> **Task item**
According to the blog text on NTFS ownership and drive erasure, into which directory did the semi-clean install of Windows 7 move the previous installation system directory?

> **Excerpted text**
+ + + +
2012-06-29

Reseting NTFS ownership and attributes after a Windows reinstallation

Let's say you had to reinstal Windows 7, due to Microsoft having screwed so bad with its automatic update installer that it was the only option left. Now, you performed a semi-clean install, in that Windows installed a brand new copy, but moved the previous installation system directory into C:\Windows.old.

The usual problem, if you're using mutliple NTFS drives or partitions is that you may have files on these additional partitions that are owned by your previous account, which now has a completely different GUID than your new account. This means that you find that you have all the trouble in the world getting full access to files you rignfully own.

The solution?

In an elevated prompt, go to the additional drive and issue:
takeown /F * /R
icacls * /grant <your_user_name>:F /T

This will take a while, but it should reset ownerships and all these other pesky attributes that are a major annoyance to GETTING ANY WORK DONE!

Note that you can also try the following beforehand, if you want to reset all the access rights:
icacls * /T /Q /C /RESET

Securely erasing a drive in Linux

Now ain't that useful. From time to time you have to part with an old disk, but of course, you're rather make sure it is properly erased of all its data before handing it off.

Well, what do you know, since 2001, nearly every HDD under the sun comes with a Secure Erase feature, as it is part of the ATA standard.
+ + + +
> **The data**
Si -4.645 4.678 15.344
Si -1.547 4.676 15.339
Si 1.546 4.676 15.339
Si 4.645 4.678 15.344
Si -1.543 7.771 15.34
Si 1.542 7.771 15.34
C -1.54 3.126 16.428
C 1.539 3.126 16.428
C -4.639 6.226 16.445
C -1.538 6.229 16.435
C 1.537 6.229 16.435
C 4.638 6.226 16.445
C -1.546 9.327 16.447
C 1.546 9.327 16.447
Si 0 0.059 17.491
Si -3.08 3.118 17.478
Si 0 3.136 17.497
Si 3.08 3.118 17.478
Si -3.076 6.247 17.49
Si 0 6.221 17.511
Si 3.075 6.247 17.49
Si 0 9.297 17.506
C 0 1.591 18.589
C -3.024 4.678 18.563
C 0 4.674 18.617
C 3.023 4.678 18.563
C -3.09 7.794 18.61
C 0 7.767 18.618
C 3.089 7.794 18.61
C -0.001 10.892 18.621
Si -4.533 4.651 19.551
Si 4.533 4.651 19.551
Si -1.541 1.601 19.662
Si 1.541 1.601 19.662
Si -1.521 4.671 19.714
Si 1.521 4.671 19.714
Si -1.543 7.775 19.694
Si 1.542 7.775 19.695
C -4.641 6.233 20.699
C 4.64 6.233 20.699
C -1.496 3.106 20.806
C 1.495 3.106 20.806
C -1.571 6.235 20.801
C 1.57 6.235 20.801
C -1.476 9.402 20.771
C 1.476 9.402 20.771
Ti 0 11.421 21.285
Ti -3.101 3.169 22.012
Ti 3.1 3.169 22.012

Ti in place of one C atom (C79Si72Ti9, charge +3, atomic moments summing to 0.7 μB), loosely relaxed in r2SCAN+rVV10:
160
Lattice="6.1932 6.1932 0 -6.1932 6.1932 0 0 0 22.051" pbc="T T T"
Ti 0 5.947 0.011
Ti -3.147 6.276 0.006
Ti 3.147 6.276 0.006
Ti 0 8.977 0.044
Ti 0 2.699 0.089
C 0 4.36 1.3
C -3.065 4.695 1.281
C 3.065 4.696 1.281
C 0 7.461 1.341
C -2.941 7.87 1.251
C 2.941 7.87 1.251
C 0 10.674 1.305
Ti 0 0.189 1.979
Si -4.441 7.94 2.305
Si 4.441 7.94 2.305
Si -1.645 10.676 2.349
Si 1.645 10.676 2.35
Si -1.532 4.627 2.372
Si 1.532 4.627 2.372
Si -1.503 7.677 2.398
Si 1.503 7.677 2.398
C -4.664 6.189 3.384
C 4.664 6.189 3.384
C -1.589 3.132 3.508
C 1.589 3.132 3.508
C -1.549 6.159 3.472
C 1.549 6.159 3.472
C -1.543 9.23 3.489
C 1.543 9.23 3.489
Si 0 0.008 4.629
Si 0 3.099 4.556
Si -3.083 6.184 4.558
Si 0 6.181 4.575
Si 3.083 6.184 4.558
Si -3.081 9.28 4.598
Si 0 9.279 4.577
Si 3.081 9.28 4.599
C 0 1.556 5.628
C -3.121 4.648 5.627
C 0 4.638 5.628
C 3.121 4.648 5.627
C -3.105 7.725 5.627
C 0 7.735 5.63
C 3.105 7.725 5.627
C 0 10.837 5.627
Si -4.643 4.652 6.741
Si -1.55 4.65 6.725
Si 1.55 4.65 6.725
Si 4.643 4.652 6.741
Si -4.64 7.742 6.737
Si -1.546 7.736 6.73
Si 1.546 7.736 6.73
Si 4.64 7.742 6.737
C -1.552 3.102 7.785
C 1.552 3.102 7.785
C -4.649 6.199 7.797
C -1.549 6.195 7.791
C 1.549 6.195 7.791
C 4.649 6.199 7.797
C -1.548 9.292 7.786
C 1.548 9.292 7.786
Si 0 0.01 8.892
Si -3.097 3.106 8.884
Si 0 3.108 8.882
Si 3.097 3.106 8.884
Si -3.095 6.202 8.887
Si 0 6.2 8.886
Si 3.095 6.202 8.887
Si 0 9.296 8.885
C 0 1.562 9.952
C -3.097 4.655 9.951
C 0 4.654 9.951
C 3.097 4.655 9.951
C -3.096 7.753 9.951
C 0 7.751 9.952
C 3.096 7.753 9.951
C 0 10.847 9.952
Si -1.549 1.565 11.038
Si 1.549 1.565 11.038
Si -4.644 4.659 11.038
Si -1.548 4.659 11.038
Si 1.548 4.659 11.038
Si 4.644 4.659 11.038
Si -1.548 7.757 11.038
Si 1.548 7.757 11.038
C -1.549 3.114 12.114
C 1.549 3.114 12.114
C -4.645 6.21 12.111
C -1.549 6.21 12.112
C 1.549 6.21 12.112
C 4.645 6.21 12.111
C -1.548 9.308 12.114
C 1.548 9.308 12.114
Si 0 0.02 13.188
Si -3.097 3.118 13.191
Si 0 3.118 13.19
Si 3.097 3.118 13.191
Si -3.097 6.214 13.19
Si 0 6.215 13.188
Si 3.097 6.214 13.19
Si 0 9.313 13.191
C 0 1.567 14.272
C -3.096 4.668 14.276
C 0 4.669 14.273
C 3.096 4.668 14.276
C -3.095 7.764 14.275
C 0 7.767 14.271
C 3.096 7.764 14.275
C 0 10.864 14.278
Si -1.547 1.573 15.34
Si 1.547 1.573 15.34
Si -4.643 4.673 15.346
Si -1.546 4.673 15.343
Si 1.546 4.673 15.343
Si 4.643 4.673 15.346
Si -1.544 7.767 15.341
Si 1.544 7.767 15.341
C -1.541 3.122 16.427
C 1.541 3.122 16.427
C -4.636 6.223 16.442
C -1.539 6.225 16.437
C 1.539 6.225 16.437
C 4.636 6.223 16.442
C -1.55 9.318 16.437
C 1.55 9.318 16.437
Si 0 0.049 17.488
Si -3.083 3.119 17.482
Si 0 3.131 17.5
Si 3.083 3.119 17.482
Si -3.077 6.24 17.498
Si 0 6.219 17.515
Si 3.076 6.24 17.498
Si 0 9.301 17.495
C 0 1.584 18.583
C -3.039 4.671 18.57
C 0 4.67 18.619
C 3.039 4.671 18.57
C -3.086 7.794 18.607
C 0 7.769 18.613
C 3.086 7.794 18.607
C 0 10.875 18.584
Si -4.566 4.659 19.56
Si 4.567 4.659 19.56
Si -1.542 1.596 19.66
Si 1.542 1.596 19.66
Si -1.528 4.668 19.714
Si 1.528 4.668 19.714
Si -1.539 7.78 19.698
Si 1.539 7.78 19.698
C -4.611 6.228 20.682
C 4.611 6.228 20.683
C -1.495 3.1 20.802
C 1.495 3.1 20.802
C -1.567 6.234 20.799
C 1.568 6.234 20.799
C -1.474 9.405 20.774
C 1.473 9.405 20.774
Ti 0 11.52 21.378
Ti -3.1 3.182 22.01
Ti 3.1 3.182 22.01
+ + + +
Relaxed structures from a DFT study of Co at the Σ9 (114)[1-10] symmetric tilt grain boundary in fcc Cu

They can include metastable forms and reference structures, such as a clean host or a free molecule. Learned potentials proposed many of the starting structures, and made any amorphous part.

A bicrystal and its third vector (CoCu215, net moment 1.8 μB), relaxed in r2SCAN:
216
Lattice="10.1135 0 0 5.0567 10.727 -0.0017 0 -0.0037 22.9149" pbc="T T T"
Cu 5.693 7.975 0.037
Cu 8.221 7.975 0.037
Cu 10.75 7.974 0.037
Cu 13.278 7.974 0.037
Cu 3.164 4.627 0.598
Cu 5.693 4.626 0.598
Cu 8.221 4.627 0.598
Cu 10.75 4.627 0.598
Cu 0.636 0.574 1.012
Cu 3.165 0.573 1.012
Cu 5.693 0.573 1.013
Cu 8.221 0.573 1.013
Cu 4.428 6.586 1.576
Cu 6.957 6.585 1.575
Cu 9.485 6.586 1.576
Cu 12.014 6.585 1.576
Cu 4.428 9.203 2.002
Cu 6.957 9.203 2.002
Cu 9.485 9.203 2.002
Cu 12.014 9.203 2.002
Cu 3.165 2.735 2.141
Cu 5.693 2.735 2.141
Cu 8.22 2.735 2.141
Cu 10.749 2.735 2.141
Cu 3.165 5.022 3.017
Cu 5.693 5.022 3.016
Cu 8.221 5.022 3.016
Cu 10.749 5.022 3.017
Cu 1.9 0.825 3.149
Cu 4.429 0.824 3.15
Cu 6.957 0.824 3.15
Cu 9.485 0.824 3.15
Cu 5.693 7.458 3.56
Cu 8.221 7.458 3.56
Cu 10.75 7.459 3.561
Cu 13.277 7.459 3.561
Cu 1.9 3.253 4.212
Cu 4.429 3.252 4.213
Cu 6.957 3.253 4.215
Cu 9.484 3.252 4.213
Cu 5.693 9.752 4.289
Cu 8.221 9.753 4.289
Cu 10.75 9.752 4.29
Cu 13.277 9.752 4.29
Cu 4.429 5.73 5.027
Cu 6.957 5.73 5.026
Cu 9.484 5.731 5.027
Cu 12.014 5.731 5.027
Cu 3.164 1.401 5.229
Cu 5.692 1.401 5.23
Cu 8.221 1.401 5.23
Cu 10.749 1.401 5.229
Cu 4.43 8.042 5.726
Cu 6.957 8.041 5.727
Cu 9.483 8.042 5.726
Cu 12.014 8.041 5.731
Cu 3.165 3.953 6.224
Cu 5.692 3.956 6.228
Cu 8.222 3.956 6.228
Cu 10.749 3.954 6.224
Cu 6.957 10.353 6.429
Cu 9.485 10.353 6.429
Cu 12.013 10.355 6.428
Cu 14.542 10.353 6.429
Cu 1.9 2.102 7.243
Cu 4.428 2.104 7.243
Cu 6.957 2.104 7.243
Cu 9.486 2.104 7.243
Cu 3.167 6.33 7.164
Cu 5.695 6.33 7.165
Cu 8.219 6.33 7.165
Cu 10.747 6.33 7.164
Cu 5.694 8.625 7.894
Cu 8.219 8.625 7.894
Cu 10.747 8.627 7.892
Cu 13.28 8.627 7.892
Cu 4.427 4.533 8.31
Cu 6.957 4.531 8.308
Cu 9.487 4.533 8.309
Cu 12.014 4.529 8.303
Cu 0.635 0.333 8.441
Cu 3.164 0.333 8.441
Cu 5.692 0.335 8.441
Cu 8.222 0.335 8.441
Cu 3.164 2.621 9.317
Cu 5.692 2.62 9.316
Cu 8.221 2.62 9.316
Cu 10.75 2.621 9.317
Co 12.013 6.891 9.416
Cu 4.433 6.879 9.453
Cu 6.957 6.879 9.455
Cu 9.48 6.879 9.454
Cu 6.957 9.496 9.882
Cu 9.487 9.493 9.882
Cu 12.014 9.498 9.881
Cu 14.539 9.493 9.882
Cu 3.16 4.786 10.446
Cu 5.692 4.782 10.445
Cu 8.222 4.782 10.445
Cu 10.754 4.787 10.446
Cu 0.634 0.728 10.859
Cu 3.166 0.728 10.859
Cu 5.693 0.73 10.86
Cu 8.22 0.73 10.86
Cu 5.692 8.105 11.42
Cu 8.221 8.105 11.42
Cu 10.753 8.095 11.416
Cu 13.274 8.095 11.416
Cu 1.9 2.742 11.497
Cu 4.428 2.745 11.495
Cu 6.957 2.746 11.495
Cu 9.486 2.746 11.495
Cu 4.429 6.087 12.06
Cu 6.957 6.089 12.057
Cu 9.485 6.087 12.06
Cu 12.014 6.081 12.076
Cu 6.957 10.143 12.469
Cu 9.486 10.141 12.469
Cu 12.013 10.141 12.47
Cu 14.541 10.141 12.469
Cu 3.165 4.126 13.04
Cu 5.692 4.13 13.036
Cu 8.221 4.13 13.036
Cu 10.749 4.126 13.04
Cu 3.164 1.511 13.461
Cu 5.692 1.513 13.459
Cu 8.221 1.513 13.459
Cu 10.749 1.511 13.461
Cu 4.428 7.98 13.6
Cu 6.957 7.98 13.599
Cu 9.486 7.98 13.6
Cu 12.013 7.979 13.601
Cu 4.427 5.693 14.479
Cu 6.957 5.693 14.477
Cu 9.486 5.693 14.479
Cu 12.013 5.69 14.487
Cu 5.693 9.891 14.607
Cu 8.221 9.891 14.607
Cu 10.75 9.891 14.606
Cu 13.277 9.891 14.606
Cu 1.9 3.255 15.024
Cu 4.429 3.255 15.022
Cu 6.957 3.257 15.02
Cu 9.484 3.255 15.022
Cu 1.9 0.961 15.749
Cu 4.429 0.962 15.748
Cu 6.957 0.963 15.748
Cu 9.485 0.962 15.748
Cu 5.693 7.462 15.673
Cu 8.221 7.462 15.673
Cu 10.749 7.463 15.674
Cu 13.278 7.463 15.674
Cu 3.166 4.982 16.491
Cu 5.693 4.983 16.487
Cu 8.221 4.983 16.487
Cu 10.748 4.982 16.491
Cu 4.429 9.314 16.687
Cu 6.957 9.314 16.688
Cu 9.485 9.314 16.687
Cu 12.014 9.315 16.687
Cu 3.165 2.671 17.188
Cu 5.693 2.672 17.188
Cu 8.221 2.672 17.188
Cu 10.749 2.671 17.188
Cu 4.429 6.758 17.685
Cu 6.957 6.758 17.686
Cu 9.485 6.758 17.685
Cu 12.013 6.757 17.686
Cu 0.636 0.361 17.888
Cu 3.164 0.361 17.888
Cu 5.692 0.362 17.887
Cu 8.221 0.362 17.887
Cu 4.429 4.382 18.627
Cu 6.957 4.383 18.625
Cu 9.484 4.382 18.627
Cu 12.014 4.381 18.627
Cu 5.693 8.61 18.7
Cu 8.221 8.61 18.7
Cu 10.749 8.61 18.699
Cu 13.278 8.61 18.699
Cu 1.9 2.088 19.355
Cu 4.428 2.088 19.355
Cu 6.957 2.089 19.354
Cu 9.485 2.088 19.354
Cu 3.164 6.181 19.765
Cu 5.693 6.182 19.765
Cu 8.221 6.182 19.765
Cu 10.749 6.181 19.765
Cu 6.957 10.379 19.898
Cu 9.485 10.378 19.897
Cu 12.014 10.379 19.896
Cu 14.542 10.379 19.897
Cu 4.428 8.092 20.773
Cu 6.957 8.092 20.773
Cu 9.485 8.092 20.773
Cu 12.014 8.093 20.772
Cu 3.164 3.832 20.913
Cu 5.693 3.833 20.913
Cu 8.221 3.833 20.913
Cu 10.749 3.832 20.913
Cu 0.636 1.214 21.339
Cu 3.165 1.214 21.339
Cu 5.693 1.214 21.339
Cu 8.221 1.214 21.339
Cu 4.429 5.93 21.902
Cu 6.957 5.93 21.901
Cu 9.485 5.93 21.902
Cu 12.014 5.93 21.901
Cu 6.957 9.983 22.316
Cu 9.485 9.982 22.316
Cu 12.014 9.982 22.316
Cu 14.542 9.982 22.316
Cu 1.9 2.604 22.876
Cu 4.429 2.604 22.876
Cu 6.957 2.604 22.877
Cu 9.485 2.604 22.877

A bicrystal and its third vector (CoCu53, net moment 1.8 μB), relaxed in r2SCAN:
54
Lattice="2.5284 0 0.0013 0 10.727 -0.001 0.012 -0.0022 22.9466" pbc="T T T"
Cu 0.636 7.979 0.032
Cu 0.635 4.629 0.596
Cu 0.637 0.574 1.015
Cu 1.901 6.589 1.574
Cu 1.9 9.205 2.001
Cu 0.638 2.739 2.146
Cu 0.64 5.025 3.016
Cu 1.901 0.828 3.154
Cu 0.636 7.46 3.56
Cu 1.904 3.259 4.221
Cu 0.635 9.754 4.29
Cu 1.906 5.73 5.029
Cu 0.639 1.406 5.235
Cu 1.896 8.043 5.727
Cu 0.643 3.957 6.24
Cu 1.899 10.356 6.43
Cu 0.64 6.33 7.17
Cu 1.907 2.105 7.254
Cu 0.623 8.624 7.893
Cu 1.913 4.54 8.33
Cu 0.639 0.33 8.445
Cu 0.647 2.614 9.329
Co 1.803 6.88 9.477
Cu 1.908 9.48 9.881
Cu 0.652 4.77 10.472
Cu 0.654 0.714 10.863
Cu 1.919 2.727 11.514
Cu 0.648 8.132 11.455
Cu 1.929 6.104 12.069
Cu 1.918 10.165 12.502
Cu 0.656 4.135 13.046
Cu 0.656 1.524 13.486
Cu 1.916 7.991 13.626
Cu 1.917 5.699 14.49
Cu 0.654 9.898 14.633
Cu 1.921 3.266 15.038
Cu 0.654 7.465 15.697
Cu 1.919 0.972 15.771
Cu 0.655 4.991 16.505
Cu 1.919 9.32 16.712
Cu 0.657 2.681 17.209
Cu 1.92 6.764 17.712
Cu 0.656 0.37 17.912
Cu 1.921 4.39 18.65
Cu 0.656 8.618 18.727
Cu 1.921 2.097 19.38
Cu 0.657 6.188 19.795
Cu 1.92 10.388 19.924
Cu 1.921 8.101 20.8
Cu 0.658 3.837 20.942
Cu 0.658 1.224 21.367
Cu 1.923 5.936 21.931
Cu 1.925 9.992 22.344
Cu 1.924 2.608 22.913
+ + + +
> **Result**
C:\Windows.old